### Activity
In the forum text on checking valve clearances, the reply beginning "I'm pretty sure" gives only a partial answer about cam positions. Explain in one or two sentences what its writer is fairly sure of and what gap in knowledge keeps the answer incomplete.

If it ever sags from being taut, that = CCT is bad.
Cool.
Buddha.
Awesome... I guess I'll crack it open again lol. Just to be clear, correct direction is spinning the rotor clockwise?
Ooohhh crap... Let me ask this: do you check the clearances on all of the valves with the R-T mark lined up, or with the cam lobes normal to the bucket? I just checked them all at the same time just lining up the R-T mark.
Quote from: JAS6377 on October 12, 2013, 05:12:08 PM
Ooohhh crap... Let me ask this: do you check the clearances on all of the valves with the R-T mark lined up, or with the cam lobes normal to the bucket? I just checked them all at the same time just lining up the R-T mark.
I'm pretty sure you check the clearances in two different cam positions, but I don't know which position for which valves. If you don't have one, its worthwhile to invest in a Clymer or Haynes manual if you are working on the bike yourself.

### Data records

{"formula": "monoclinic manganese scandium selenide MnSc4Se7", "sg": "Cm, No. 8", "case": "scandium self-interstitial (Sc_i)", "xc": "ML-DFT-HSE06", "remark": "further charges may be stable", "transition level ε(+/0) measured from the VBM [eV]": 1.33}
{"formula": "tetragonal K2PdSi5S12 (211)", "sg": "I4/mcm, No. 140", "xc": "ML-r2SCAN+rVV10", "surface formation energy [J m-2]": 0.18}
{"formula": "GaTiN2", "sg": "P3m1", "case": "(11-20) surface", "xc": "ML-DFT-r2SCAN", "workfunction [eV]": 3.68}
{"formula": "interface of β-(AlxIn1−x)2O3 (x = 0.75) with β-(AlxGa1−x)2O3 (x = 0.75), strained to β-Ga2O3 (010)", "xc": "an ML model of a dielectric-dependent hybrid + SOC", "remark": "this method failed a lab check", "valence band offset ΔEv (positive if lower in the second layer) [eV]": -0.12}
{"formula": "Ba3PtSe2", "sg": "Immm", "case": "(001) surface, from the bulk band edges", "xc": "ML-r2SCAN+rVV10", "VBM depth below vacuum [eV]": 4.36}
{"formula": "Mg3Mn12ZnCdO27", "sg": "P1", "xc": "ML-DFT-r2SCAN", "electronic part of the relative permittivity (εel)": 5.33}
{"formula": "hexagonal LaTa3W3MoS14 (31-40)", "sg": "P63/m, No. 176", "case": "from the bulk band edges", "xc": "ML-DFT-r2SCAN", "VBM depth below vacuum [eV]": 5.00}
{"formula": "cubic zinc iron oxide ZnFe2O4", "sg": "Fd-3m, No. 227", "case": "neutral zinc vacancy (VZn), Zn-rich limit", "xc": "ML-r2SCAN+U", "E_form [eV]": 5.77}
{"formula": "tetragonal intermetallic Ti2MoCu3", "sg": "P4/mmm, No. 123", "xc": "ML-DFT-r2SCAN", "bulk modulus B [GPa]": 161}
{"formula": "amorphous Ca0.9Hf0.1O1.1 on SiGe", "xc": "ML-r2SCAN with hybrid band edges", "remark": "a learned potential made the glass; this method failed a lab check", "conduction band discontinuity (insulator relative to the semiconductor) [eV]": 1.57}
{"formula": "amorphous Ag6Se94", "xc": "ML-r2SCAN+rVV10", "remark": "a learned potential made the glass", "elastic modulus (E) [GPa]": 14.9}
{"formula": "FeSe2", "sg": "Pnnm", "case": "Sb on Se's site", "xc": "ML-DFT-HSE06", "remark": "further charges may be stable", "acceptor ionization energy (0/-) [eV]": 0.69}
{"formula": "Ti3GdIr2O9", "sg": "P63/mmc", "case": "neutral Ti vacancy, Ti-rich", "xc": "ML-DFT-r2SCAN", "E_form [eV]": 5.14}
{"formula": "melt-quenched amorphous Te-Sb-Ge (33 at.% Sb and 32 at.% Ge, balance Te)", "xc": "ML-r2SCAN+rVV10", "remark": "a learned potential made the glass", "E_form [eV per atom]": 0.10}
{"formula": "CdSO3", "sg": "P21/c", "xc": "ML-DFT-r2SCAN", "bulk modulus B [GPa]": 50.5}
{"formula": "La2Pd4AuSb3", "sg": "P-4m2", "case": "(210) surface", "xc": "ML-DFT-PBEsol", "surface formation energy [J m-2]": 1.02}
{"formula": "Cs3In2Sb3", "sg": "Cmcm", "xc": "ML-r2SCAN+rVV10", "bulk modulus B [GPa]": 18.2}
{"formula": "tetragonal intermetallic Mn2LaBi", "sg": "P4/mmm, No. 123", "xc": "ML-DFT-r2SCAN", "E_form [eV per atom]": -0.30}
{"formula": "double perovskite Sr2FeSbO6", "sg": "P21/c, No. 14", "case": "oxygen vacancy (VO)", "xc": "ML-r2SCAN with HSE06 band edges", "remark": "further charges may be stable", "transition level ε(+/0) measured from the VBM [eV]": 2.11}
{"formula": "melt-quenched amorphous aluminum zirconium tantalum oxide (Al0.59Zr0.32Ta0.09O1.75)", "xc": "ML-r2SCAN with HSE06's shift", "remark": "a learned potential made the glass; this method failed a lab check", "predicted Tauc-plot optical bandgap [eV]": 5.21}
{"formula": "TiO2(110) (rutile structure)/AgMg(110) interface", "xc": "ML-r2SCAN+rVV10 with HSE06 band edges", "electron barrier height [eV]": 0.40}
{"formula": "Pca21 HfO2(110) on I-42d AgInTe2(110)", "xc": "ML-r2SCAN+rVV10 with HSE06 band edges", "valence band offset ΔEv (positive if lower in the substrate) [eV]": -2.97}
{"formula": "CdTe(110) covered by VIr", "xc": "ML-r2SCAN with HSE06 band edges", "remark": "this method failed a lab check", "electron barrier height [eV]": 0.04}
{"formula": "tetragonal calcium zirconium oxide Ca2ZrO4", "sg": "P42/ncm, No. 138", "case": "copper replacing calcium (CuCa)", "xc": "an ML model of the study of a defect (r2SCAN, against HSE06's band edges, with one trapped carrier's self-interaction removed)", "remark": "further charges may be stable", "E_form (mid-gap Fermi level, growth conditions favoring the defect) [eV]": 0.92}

--

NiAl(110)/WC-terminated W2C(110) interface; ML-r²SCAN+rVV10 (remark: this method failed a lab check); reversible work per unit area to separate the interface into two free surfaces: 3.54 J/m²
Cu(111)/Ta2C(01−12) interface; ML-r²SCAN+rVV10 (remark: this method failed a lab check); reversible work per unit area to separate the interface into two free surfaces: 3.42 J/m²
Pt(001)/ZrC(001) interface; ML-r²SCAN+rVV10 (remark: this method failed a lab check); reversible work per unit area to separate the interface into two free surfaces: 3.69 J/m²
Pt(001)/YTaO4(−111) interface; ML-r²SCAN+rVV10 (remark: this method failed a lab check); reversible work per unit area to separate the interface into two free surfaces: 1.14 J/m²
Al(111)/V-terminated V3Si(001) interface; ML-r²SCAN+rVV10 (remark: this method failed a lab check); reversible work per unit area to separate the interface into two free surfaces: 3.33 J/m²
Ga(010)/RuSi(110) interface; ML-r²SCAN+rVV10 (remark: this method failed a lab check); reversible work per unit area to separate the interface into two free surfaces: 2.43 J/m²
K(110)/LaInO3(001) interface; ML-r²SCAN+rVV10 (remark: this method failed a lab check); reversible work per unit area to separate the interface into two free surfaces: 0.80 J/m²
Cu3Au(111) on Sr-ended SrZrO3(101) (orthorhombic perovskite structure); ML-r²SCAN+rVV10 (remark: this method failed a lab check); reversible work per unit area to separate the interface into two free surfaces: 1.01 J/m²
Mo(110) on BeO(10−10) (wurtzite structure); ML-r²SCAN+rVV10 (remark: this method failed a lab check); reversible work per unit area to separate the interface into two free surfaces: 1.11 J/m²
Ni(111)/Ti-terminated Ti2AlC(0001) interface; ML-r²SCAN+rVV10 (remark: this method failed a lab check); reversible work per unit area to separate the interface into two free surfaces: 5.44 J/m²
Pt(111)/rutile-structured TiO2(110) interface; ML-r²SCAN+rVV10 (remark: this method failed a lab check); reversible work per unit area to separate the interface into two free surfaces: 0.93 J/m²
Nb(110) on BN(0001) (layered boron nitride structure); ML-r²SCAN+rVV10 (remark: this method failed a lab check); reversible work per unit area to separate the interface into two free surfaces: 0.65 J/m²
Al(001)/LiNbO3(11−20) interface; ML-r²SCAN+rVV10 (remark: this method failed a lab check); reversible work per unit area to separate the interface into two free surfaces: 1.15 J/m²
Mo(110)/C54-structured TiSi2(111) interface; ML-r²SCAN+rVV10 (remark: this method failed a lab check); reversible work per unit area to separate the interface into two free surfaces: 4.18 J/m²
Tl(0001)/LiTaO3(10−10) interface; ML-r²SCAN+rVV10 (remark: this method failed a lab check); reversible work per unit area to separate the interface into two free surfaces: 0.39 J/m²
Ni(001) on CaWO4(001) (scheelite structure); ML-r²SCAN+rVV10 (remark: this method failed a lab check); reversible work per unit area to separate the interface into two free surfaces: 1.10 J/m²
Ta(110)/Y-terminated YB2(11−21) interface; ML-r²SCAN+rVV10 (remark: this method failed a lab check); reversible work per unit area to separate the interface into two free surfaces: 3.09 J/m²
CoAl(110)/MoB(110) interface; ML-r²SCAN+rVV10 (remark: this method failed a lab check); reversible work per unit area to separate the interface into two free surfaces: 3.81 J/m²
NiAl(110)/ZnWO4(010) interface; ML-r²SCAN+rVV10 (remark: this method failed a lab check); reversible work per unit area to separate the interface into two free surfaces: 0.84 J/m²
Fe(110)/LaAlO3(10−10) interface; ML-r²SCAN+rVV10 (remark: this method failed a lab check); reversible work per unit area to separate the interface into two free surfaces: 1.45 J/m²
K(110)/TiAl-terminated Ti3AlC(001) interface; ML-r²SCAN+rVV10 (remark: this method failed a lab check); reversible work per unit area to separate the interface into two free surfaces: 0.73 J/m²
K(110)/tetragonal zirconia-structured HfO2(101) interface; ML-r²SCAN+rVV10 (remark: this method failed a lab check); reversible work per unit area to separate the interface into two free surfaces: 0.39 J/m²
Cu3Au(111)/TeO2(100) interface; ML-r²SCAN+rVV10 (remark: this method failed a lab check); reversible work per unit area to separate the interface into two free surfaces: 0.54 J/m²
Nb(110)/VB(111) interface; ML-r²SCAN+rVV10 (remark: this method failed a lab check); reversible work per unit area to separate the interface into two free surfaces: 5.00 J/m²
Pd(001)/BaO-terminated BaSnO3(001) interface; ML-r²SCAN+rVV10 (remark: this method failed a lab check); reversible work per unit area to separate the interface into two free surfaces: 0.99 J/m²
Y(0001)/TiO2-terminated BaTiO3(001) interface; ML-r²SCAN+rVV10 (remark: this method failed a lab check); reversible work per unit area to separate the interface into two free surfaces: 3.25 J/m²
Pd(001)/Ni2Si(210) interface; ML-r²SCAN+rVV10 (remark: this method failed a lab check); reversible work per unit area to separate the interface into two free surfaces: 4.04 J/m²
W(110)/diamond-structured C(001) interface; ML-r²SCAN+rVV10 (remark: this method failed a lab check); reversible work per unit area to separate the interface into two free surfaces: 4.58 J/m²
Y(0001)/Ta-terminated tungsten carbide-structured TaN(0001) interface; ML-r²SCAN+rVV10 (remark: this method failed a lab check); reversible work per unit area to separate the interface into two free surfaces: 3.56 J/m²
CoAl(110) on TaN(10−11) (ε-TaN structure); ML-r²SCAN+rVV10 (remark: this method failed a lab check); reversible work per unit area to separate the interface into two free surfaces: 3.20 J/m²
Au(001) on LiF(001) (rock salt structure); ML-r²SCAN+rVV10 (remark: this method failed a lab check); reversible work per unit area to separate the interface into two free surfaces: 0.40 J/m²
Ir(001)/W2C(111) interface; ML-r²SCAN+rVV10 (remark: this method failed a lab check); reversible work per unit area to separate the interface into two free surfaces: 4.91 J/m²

### Exercise solution
The writer is pretty sure that the clearances are checked in two different cam positions. The answer stays incomplete because the writer does not know which position applies to which valves.